Political science junior Katie Gonzales said that out of her three synchronous and three asynchronous classes this semester, she prefers the live Zoom calls because they're most similar to normal in-person classes.
"It's definitely easier in-person because [professors] point directly to the board and say 'you need to learn this; and that's not happening anymore," Gonzales said.
Gonzales also said she would appreciate the University implementing a set of guidelines for professors so there's consistency in how they conduct online classes.
"Some of them are doing really well with their Zoom lectures, and some of them aren't," Gonzales said. "I think if we have to do this again, they need to set specific guidelines for teachers."
Business sophomore Jordan Harrison said it's harder for her to pay attention on live Zoom calls, and at times it can be inconvenient.

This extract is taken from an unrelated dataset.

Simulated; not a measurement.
{"formula": "HfSn(PO4)2", "space_group": "C2/m", "property": "Seebeck coefficient against doping and temperature", "of": {"carriers": "electrons"}, "method": {"name": "Boltzmann equation at a constant relaxation time, on r²SCAN's bands with spin–orbit coupling", "program": "The DFT code and BoltzTraP2 26.3.1", "known_error": "In our only tests with gaps over 1 eV in r²SCAN, on three oxides and TiCoSb, whose gaps reach 2.2 eV, it fell short of all 14 measured coefficients, typically by a third."}, "notes": ["BoltzTraP2 interpolated the bands from 285 k-points that symmetry leaves distinct, and misses further points near the edges by about 1 meV.", "Each mass is that of one parabolic band with as many electrons and the same conductivity or Seebeck coefficient.", "While one sign of carrier conducts, the coefficient depends on how the relaxation time changes with energy, and not on its length. The second set of values has scattering in proportion to the density of states, which in doped crystals missed measurements by more, nearly always falling short, and sometimes had the wrong sign.", "Doping only moves the Fermi level in the static crystal's bands, which is crude at 10²¹ per cm³. Phonon drag and polarons are left out, and whether the crystal can be so doped or so heated isn't calculated.", "The remaining notes are on the crystal's structure and ground state.", "The gap in r²SCAN is typically 20 to 30% too narrow, by our tests."], "caution": "Some of these results are doubtful; see the notes after them.", "structure": {"cell": {"a": 8.341, "b": 5.349, "c": 7.483, "beta": 89.74}, "sites": [["Hf", "2a", 0, 0, 0], ["Sn", "2c", 0, 0, 0.5], ["P", "4i", 0.3559, 0, 0.7721], ["O", "4i", 0.2329, 0, 0.9249], ["O", "4i", 0.2845, 0, 0.5877], ["O", "8j", 0.0371, 0.2639, 0.2017]], "relaxed_in": "r²SCAN", "starting_structure": "a calculated one from the Alexandria database"}, "values": {"net_doping_per_cm3": [1e+18, 1e+19, 1e+20, 1e+21], "seebeck_coefficient_microvolt_per_K": {"300 K": [-739, -541, -342, -143], "600 K": [-781, -582, -384, -182], "900 K": [-799, -600, -401, -199]}, "seebeck_coefficient_with_scattering_by_density_of_states_microvolt_per_K": {"300 K": [-735, -537, -340, -154], "600 K": [-793, -595, -396, -197], "900 K": [-814, -615, -417, -215]}, "seebeck_coefficient_by_axis_microvolt_per_K": {"best conducting": {"300 K": [-744, -546, -348, -148], "600 K": [-783, -584, -386, -182], "900 K": [-797, -598, -400, -196]}, "second": {"300 K": [-731, -532, -334, -134], "600 K": [-782, -583, -385, -186], "900 K": [-807, -608, -410, -210]}, "third": {"300 K": [-697, -498, -299, -88], "600 K": [-743, -545, -346, -149], "900 K": [-800, -602, -404, -216]}}, "conductivity_over_relaxation_time_1e18_per_ohm_m_s": {"300 K": [0.0089, 0.089, 0.88, 8.3], "600 K": [0.0076, 0.076, 0.76, 7.2], "900 K": [0.0067, 0.067, 0.66, 6.3]}, "conductivity_over_relaxation_time_by_axis_1e18_per_ohm_m_s": {"best conducting": {"300 K": [0.021, 0.21, 2.0, 20], "600 K": [0.018, 0.18, 1.8, 17], "900 K": [0.016, 0.16, 1.6, 15]}, "second": {"300 K": [0.0044, 0.044, 0.43, 3.9], "600 K": [0.0036, 0.036, 0.36, 3.4], "900 K": [0.0032, 0.032, 0.32, 3.1]}, "third": {"300 K": [0.0018, 0.018, 0.17, 1.3], "600 K": [0.0011, 0.011, 0.1, 0.85], "900 K": [0.00084, 0.0083, 0.083, 0.74]}}, "fermi_level_above_the_conduction_band_bottom_eV": {"300 K": [-0.17, -0.11, -0.05, 0.03], "600 K": [-0.38, -0.26, -0.14, 0.0], "900 K": [-0.6, -0.42, -0.24, -0.04]}, "conductivity_mass_in_electron_masses": {"300 K": [3.2, 3.2, 3.2, 3.4], "600 K": [3.7, 3.7, 3.7, 3.9], "900 K": [4.2, 4.2, 4.3, 4.5]}, "seebeck_mass_in_electron_masses": {"300 K": [6.7, 6.7, 6.6, 5.7], "600 K": [4.6, 4.6, 4.6, 4.1], "900 K": [3.5, 3.5, 3.5, 3.2]}, "highest_power_factor_over_relaxation_time_1e10_W_per_m_K2_s": {"300 K": 18, "600 K": 24, "900 K": 25}, "doping_at_that_power_factor_per_cm3": {"300 K": 7e+20, "600 K": 9e+20, "900 K": 1e+21}, "seebeck_coefficient_at_that_power_factor_microvolt_per_K": {"300 K": -180, "600 K": -188, "900 K": -199}, "gap_of_these_bands_eV": 4.22}, "ground_state": {"method": "r²SCAN", "program": "dft", "energy_above_hull_meV_per_atom": 55, "magnetic_order": "none"}, "notes_on_the_results": {"notes": ["The bands have a gap of 4.22 eV, against a gap of 4.28 eV without spin–orbit coupling.", "Within 0.3 eV of their bottom, the conduction bands have minima at the zone-boundary point k = (0.5, 0.5, 0) (one valley). Here k is in the reciprocal axes of the conventional cell. Valleys with a barrier of under 15 meV between them count as one.", "The values without an axis are for grains of all orientations side by side. In so low a symmetry the axes are the conductivity's principal ones, which are found anew at each doping and temperature. It can conduct under 5% as well along the third as it does at best, so the coefficient there is of little use.", "The highest power factor is sought among the dopings of 10¹⁷ to 10²¹ per cm³ that give the coefficient the carriers' own sign, and leave the Fermi level within 0.5 eV of the gap. At 900 K it is still rising at one of those limits."]}, "run_times": {"this_property": ["r²SCAN+SOC single point with band energies, 2 runs (12 atoms, 63 k-points): 19 s (bands at 72 k-points) and 35 s (bands at 249 k-points) on 16 vCPUs (AMD EPYC).", "BoltzTraP2, band interpolation and Boltzmann transport (12 atoms, 8 bands, 285 irreducible k-points): 5 s on 4 vCPUs (AMD EPYC).", "BoltzTraP2, band interpolation and search for valleys (12 atoms, 8 bands, 285 irreducible k-points): 2 s on 4 vCPUs (AMD EPYC).", "Together these used 15 vCPU-minutes."]}}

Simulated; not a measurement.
{"formula": "TaCoRh", "space_group": "P6_3/mmc", "property": "relaxed structure and formation energy", "method": {"name": "r²SCAN", "program": "dft", "known_error": "On magnetic metals in our tests, it missed measured formation enthalpies by 0.08 eV per atom and volumes by 2% on average. Its competing phases and elements may have used any of our builds. Put on one zero, their energies agreed within 0.13 meV per atom in nine of ten, but about one magnetic run in fifty ended in another state."}, "notes": ["A learned potential took the relaxation's first steps, and DFT finished it. No distortion of lower symmetry was looked for, except any that an order of spins or orbitals brings, so the crystal may be unstable against one.", "The values with spin–orbit coupling rest on a further run, with no atom moved and the spins started along c. All the others leave it out.", "The hull is built from a list of measured and predicted phases of these elements, in the same method. Most of those were relaxed by a learned potential and then loosely by DFT, which in a few left the potential's cell as it was.", "In our tests the cohesive energies of 22 transition metals missed by 0.4 eV per atom on average, and a compound carries its elements' errors in proportion.", "The states at the Fermi level are averaged over about 0.1 eV.", "The formation energy is relative to bcc Ta, ferromagnetic fcc Co (lower in r²SCAN than its usual form) and fcc Rh.", "Our list of phases has no other structure of this formula, so none was compared.", "r²SCAN puts the magnetic metals Cr, Fe and Co too low in energy beside many of their compounds, so one that has been made can seem unstable, most of all where that element is among its competing phases. In our tests, the formation energies of CoSb, Co₂P, Zr₂Co, HfCo₂, FeGe, FeSi and Cr₃Si lay about 0.1 to 0.2 eV per atom above measured ones, but those of Pt's alloys with Cr or Fe (CrPt₃, FePt, FePt₃ and Fe₃Pt) lay about as far below.", "r²SCAN can give a metal moments that are too large, or that the real one lacks, and can choose the wrong order."], "structure": {"cell": {"a": 4.243, "c": 5.296}, "sites": [["Ta", "2c", "1/3", "2/3", 0.25], ["Co", "2d", "1/3", "2/3", 0.75], ["Rh", "2a", 0, 0, 0]], "relaxed_in": "r²SCAN", "before_relaxation": {"source": "a calculated one from the Alexandria database", "space_group": "P6_3/mmc", "cell": {"a": 4.267, "c": 5.338}, "sites": [["Ta", "2c", "1/3", "2/3", 0.25], ["Co", "2d", "1/3", "2/3", 0.75], ["Rh", "2a", 0, 0, 0]]}}, "values": {"formation_energy_eV_per_atom": -0.335, "energy_above_hull_meV_per_atom": 50, "cohesive_energy_eV_per_atom": 6.38, "band_gap_eV": 0.0, "states_at_fermi_level_per_eV_per_atom": 0.48, "unenhanced_sommerfeld_coefficient_mJ_per_K2_per_mol_of_atoms": 1.14, "density_g_per_cm3": 13.79, "volume_Å3_per_atom": 13.76, "magnetic_order": "antiferromagnetic", "kind_of_order_is_decided_in_this_method": true, "net_moment_μB_per_formula_unit": 0.0, "formation_energy_with_spin_orbit_eV_per_atom": -0.34, "band_gap_with_spin_orbit_eV": 0.0, "states_at_fermi_level_with_spin_orbit_per_eV_per_atom": 0.5, "dimensions_of_bonding": 3, "is_polar": false, "nearest_neighbours_Å": {"Ta–Co": 2.45, "Rh–Rh": 2.65}, "neighbours": {"Ta": "5 Co (3 at 2.45 and 2 at 2.65 Å) and 6 Rh at 2.78 Å", "Co": "5 Ta (3 at 2.45 and 2 at 2.65 Å) and 6 Rh at 2.78 Å", "Rh": "2 Rh at 2.65 Å, 6 Co at 2.78 Å and 6 Ta at 2.78 Å"}, "shortest_distances_of_other_pairs_Å": {"Ta–Ta": 3.61, "Co–Co": 3.61}, "lowest_mixture_of_other_formulas": [{"formula": "TaRh2", "space_group": "I4_1/amd", "share_of_atoms": 0.5, "formation_energy_eV_per_atom": -0.633, "structure_is_from": "our own calculations"}, {"formula": "TaCo", "space_group": "Pm-3m", "share_of_atoms": 0.333, "formation_energy_eV_per_atom": -0.207, "structure_is_from": "the Materials Project"}, {"formula": "Co", "share_of_atoms": 0.167}], "energy_above_that_mixture_meV_per_atom": 50}, "run_times": {"relaxation_and_ground_state": ["The learned potential PET-OMat, first guess at the structure, which DFT may not use (6 atoms): 9 s on 4 vCPUs (AMD EPYC).", "r²SCAN single point, 9 runs: from 7 s (6 atoms, 648 k-points, light settings) to 32 s (6 atoms, 1,440 k-points, spin-polarised) on 4 vCPUs (AMD EPYC), summing to 2.3 min.", "r²SCAN single point, 3 runs (12 atoms, spin-polarised, light settings): from 13 s to 23 s (both of those: 400 k-points) on 16 vCPUs (AMD EPYC), summing to 56 s.", "r²SCAN relaxation (6 atoms, 567 k-points, spin-polarised, 5 steps): 14 s on 4 vCPUs (AMD EPYC).", "r²SCAN relaxation, 2 runs (6 atoms, 1,440 k-points, spin-polarised, 4 steps): 10 to 12 s each on 16 vCPUs (AMD EPYC).", "r²SCAN single point with band energies (6 atoms, 1,440 k-points, bands at 228 k-points, spin-polarised): 18 s on 16 vCPUs (AMD EPYC).", "r²SCAN single point with density of states (6 atoms, 294 k-points, 2,352-point k-mesh for the density of states, spin-polarised): 22 s on 4 vCPUs (AMD EPYC).", "r²SCAN+SOC single point with density of states (6 atoms, 294 k-points, 2,352-point k-mesh for the density of states): 28 s on 16 vCPUs (AMD EPYC).", "Together these used 45 vCPU-minutes."]}}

"I enjoy having a set time, but I also hate that if I need to go get my car fixed or something that I have to miss one of my classes," Harrison said. "Being live on Zoom, it's really easy to get distracted."
Harrison also said when classes are asynchronous it can be difficult to keep up with coursework, and there hasn't been enough communication from her professors about due dates and homework.
"I'm ultra-organized. I have a desk planner and a normal planner and a white board I write stuff on, but even with those, some of my teachers now think it's okay to just change dates of assignments and not let anyone know. If we were in person, they wouldn't do that because the class would uproar," Harrison said. "I've definitely found not that I can't keep track, but that the teachers make it difficult to keep track."
African and African American studies sophomore Kaya Lewis said half of her classes are asynchronous and half are synchronous. Overall, she prefers the "at your own pace" style.
"I feel like certain discussions or classes don't have the same affect over Zoom," Lewis said. "That's the main thing I regret about staying home."
Lewis decided to move back home to South Dakota this semester for financial and safety reasons instead of staying in Baton Rouge. Even if she had stayed in Louisiana, however, it's likely all of her classes would still be online.
"It would be easier if professors had a uniform system," Lewis said. "When you're trying to get on Zoom and your class starts in two minutes and you have to remember if the link is on Moodle or an email, and every homework is on a different website, it's difficult."